The reason why we eliminated HTTP 4xx responses from the calculation for this use case was primarily to eliminate spurious invalid requests caused by bot traffic from the computation. For a public web page on a high traffic website, there is potential for a non-trivial amount of bot traffic that can cause spurious errors. We wanted the availability of our service to be computed against known valid requests, that is real customers. We didn’t want the presence or absence of traffic from invalid requests to skew our availability metric. It’s important to note that we separately monitored HTTP 4xx errors by type in order to observe anomalies and find content errors. However, we considered that use case to be orthogonal to the availability of our service. If we included this traffic in the computation, it could potentially skew the statistic, and our goal was to maintain 5 9’s of availability against real customers and valid use cases not bots or content errors.
NOTE: Using HTTP status codes in the manner above to compute availability only works if all availability issues result in an HTTP 5xx error. This includes critical dependency calls and timeouts. I have found that in practice, it is possible that a developer might chose to obscure availability issues and return a creative HTTP code other than 5xx, which would make this method problematic to monitor at the HTTP layer.

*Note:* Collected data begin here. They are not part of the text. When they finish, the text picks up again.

Surrogate-model predictions for materials that may not exist (not simulated directly):

1. V8BaO21 [P-1, #2], Pd incorporated on the vanadium sublattice (Pd_V): an ML model of the study of a defect (r2SCAN, against HSE06's band edges) (remark: further charges may be stable) defect formation enthalpy at mid-gap EF under the growth conditions most favourable to the defect 2.47 eV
According to ML-HSEsol, TlPbCl3 (space group Cmcm) has an electronic contribution to the dielectric constant of 4.25.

Approximate values from a learned model for real and hypothetical materials (not simulated directly):

With ML-r2SCAN+rVV10 with HSE06 band edges, we obtain for the interface between Cu3Au(111) and zirconia(001) (tetragonal zirconia type) a ΦBn of 1.2 eV.
Calculations on the interface between CuAu(101) and monoclinic tungsten trioxide-structured tungsten trioxide (001) with ML-r2SCAN+rVV10 with HSE06 band edges yield a ΦBn of 0.3 eV.
Calculations on the interface between silver(111) and rock salt-structured sodium fluoride (001) with ML-r2SCAN+rVV10 with HSE06 band edges yield a ΦBn of 4.2 eV.
Calculations on La(001) on AlF3(11−20) (rhombohedral trifluoride structure) with ML-r2SCAN+rVV10 with HSE06 band edges yield a ΦBn of 2.2 eV.
With ML-r2SCAN+rVV10 with HSE06 band edges, we obtain for the interface between gold(001) and germanium dioxide (101) (rutile type) a ΦBn of 0.6 eV.
With ML-r2SCAN+rVV10 with HSE06 band edges, we obtain for the interface between zirconium(0001) and scheelite-structured strontium molybdate (001) a ΦBn of 0.7 eV.
With ML-r2SCAN+rVV10 with HSE06 band edges, we obtain for the interface between iridium(111) and silicon carbide (10−10) (4H type) a ΦBn of 1.9 eV.
With ML-r2SCAN+rVV10 with HSE06 band edges, we obtain for the interface between Pt3Sn(111) and rock salt-structured barium oxide (001) a ΦBn of 1.7 eV.
With ML-r2SCAN+rVV10 with HSE06 band edges, we obtain for the interface between cerium(001) and zirconia(110) (polar orthorhombic hafnia type) a ΦBn of 1.1 eV.
Calculations on the interface between CuPd(110) and fluorite-structured ceria(110) with ML-r2SCAN+rVV10 with HSE06 band edges yield a ΦBn of 1.1 eV.
With ML-r2SCAN+rVV10 with HSE06 band edges, we obtain for Ni(111) on Y2Si2O7(111) (thortveitite structure) a ΦBn of 2.5 eV.
Calculations on Co(0001) on LiYF4(112) (scheelite structure) with ML-r2SCAN+rVV10 with HSE06 band edges yield a ΦBn of 4.2 eV.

Properties predicted by machine learning for known or invented materials (not simulated directly):

[ML-DFT-r2SCAN] Ti2MgSi2 (P21/m): highest plasma frequency = 2.42 eV
[ML-DFT-r2SCAN] RhPd2Au (R-3m): highest plasma frequency = 6.52 eV
[ML-DFT-r2SCAN] Zr3NbSn2 (P-3m1): highest plasma frequency = 2.71 eV
[ML-r2SCAN+rVV10] Ca4YSe5 (I4/mmm): highest plasma frequency = 3.02 eV
[ML-DFT-r2SCAN] Rh2Ca3Hf2 (Cmmm): highest plasma frequency = 3.86 eV
[ML-DFT-r2SCAN] Ga4Al2Sn (R-3m): highest plasma frequency = 9.34 eV
[ML-DFT-r2SCAN] NiW2Ge4 (C2/m): highest plasma frequency = 3.31 eV
[ML-DFT-r2SCAN] FeNi6Ag (P4/mmm): highest plasma frequency = 6.18 eV
[ML-DFT-r2SCAN] SrAg4B4 (P42/n): highest plasma frequency = 3.48 eV
[ML-DFT-r2SCAN] Pt8Au2Sn (C2/m): highest plasma frequency = 3.77 eV
[ML-DFT-r2SCAN] TlCa3N3 (P4/mmm): highest plasma frequency = 1.70 eV
[ML-DFT-r2SCAN] Sc6RhNi5 (Cmmm): highest plasma frequency = 5.69 eV
[ML-r2SCAN+rVV10] Y6AsSe3O2 (C2/m): highest plasma frequency = 3.37 eV
[ML-DFT-r2SCAN] Nb2VRu9 (P4/mmm): highest plasma frequency = 6.40 eV
[ML-DFT-r2SCAN] Sr6MgAu2 (Immm): highest plasma frequency = 2.25 eV
[ML-DFT-r2SCAN] Ca2Al3C4 (C2/m): highest plasma frequency = 3.16 eV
Properties predicted by machine learning (not simulated directly):

CsOsWO6 [I-42m] / ML-HSE06 / high-frequency dielectric constant: 6.15
Al3Sc(111)/tungsten carbide-type TaN(10−10) / ML-r2SCAN+rVV10 (remark: this method failed a lab check) / interfacial work of separation: 2.27 J m-2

- In0.125Al0.875As0.3125Sb0.6875/InPSb (31.25% Sb) heterostructure on a (001) InP substrate: ML-HSE06 + spin-orbit coupling predicted bandgap of InP0.6875Sb0.3125 0.58 eV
Si0.5625Ge0.4375/MgS heterojunction grown on Si0.75Ge0.25(001) by ML-HSE06 + spin-orbit coupling (remark: this method failed a lab check) => band offset CBM(MgS) − CBM(Si0.5625Ge0.4375) 0.48 eV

Panel (b): K2Pr2Bi2O7, room-temperature ML-estimated volume per atom 18.2 Å³.
Panel (b): Pr3GeS2N3, room-temperature ML-estimated volume per atom 19.1 Å³.
Panel (b): Cs2MnSn3Se8, room-temperature ML-estimated volume per atom 34 Å³.
Panel (b): RbZnB3H12, room-temperature ML-estimated volume per atom 11.5 Å³.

| crystal | space group | case | method | remark | result |
|---|---|---|---|---|---|
| AlGe3C3P | P3m1 | temperature: 300 | ML-r²SCAN | - | isotopically pure average lattice thermal conductivity at room temperature (r2SCAN, BTE) 209 W/m-K |
| glassy Se28Sn41Te31 | - | - | ML-r²SCAN | a learned potential made the glass | εs 37.6 |
| EuAlSi3 | I4mm | - | ML-PBEsol | - | bulk resistivity at room temperature 21.8 μΩ·cm |
| crystalline Zr3HfC4 deposited on a-Al2O3 | - | - | ML-r²SCAN | a learned potential made the glass; this method failed a lab check | effective work function of the metal on the dielectric 4.50 eV |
Estimates, from a fitted model

Columns: ML-estimated highest phonon frequency [cm⁻¹]; ML-estimated volume per atom [Å³]; ML-estimated linear thermal expansion coefficient [10⁻⁶ K⁻¹]
Pr₂SrAs₂SeO₁₁ is 885 14.20 11.6
LaSn₂ClO₉ is 1075 14.92 13.6
Cs2NaY0.98Cr0.02Cl6 is 283 30.8 31.8
CaIr0.2Rh0.8O3 is 671 11.29 10.0
Ga1.8Sn0.2O3 is 795 10.82 7.0
YPO3 is 986 13.54 10.4
HoFePO is 558 14.62 11.8
ErSbO₄ is 776 12.51 6.8
rhombohedral Bi₁.₈As₀.₂Se₃ (#166) is 193 27.8 15.5
Ba₅Sr₂PtWO₁₂ is 745 16.22 12.7
NdMgGe is 279 23.7 13.7
AsF₃O₄Pd₃ is 841 13.11 9.6
BeBr1.6Cl0.4 is 651 26.2 32.2
YGaP2 is 360 21.8 8.7
Cr₃Cd₄Cu₂SnO₁₆ is 910 13.54 8.0
Cs₄CoMoC₈P₈Cl₃ is 1379 24.5 21.7
Cs₄Sb₂Cd is 211 50.5 31.4
K₂AgIn₀.₉₉Ce₀.₀₁F₆ is 525 16.89 21.2
P₃Se₈ is 456 27.0 20.7
Ca₂CoMoO₆ is 785 11.54 12.3
InH₂ (indium dihydride) is 1900 16.00 25.8
I₂O₇ is 910 14.39 28.8
Li₂Al₂Pd is 456 14.62 19.3
Pnma Ca2GaHSb2 is 941 23.8 17.8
ML-r2SCAN with HSE06 band edges gives Br_Se in tetragonal FeGa₂Se₄ (iron gallium selenide) (I-4, No. 82) (in the growth limit that most favours this defect) (remark: further charges may be stable) a defect formation enthalpy with the Fermi energy at midgap of 1.2 eV.
ML-DFT-PBEsol gives LiSr4NiF12 (P21212) an E_form of -3.3 eV/atom.
ML-r2SCAN+rVV10 with HSE06 band edges gives Tl(0001) on an Y₂O₃(110) substrate an electron barrier height of 2.3 eV.
ML-DFT-r2SCAN gives amorphous Ta45Ga23Se32 (remark: a learned potential made the glass) an ε(0) of 18.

Output of a DFT surrogate.

[ML-DFT (r2SCAN)] Ru4LuB4 [No. 142]: intrinsic resistivity at 300 K = 155 μΩ·cm
[ML-DFT (r2SCAN)] Ga8Ce9La2CaN4 [No. 44]: intrinsic resistivity at 300 K = 182 μΩ·cm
Q: What does ML-r²SCAN give for a neutral O vacancy (V_O) in rosiaite (lead metaantimonate) (O-rich)?
A: The E_f is 3.82 eV.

Machine-learning estimates (not calculations):

Compound, Space group, Case, Functional, Remark, Result
Sr4Ca2Cd3S9, Fdd2, "Ca migration by the vacancy mechanism, charge: 2, path: the easiest", ML-HSE06 on a learned potential's paths, -, migration barrier 1.6 eV
V3Rh on Si(001), -, -, ML-r2SCAN with HSE06 band edges, this method failed a lab check, n-SBH 0.5 eV
Fr3MgH5, I4/mcm, "(100) surface, from the bulk band edges", ML-HSE06, -, ionization potential 3.5 eV
monoclinic Sr3Ga2P4, C2/c, (110)-oriented surface, ML-r²SCAN, -, specific surface energy 0.7 J/m²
Output of a DFT surrogate for known or invented materials (not simulated directly).

ML-DFT (r2SCAN) run on Ni2RuRh [I-4m2] finished: ε2^inter(0.75 eV) = 121
ML-DFT (r2SCAN) run on Mg2ZnGa2 [Fdd2] finished: ε2^inter(0.75 eV) = 76
ML-DFT (r2SCAN) run on Co12AsS [Cmmm] finished: ε2^inter(0.75 eV) = 61
ML-DFT (r2SCAN) run on LaCu5Au7 [I4/m] finished: ε2^inter(0.75 eV) = 74
ML-DFT (r2SCAN) run on Ba2CoAg2C3 [R3] finished: ε2^inter(0.75 eV) = 14.2
ML-DFT (r2SCAN) run on TaZr2SnC [P4/mmm] finished: ε2^inter(0.75 eV) = 33.1
ML-DFT (r2SCAN) run on LaRuN2 [Amm2] finished: ε2^inter(0.75 eV) = 8.7
ML-DFT (r2SCAN) run on KHf3Mo4O9 [C2/c] finished: ε2^inter(0.75 eV) = 2.48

A fitted model's guesses for real and hypothetical materials:

Crystal & Theory & Remark & ΔE$_{form}$ [eV per atom] \\
\hline
a-(La$_2$O$_3$)$_{0.341}$(Ta$_2$O$_5$)$_{0.285}$(SiO$_2$)$_{0.374}$ & ML-DFT (r2SCAN) & a learned potential made the glass & -3.31 \\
triclinic Y6Mg3Al10Sn2 [P1]
functional: ML-r²SCAN
bulk modulus: 70 GPa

It is a best practice, where possible, to collect service availability metrics from the downstream client of your service. This is generally possible in cases where you have control over the client and the environment. Internal services are good candidates for monitoring availability from a client that has been vended and instrumented by the service team. However, for external endpoints, client-side monitoring is usually not possible. In that case, the best you can do is emit metrics either from the service itself or from a load balancer or proxy layer downstream from the service. The caveat for this is that this this monitoring will be blind of infrastructure/network connectivity issues that clients may have in reaching the service. Service teams should have a means of detecting these issues, if possible through secondary client-side metrics, or synthetics/canary style monitoring.
Just one additional point that is worth calling out. In addition to monitoring the service itself, the same technique can be used to monitor the availability of a service’s upstream dependencies. A well-built dashboard and monitoring system for a service will cover availability of critical dependencies at the same incident response level as the service itself.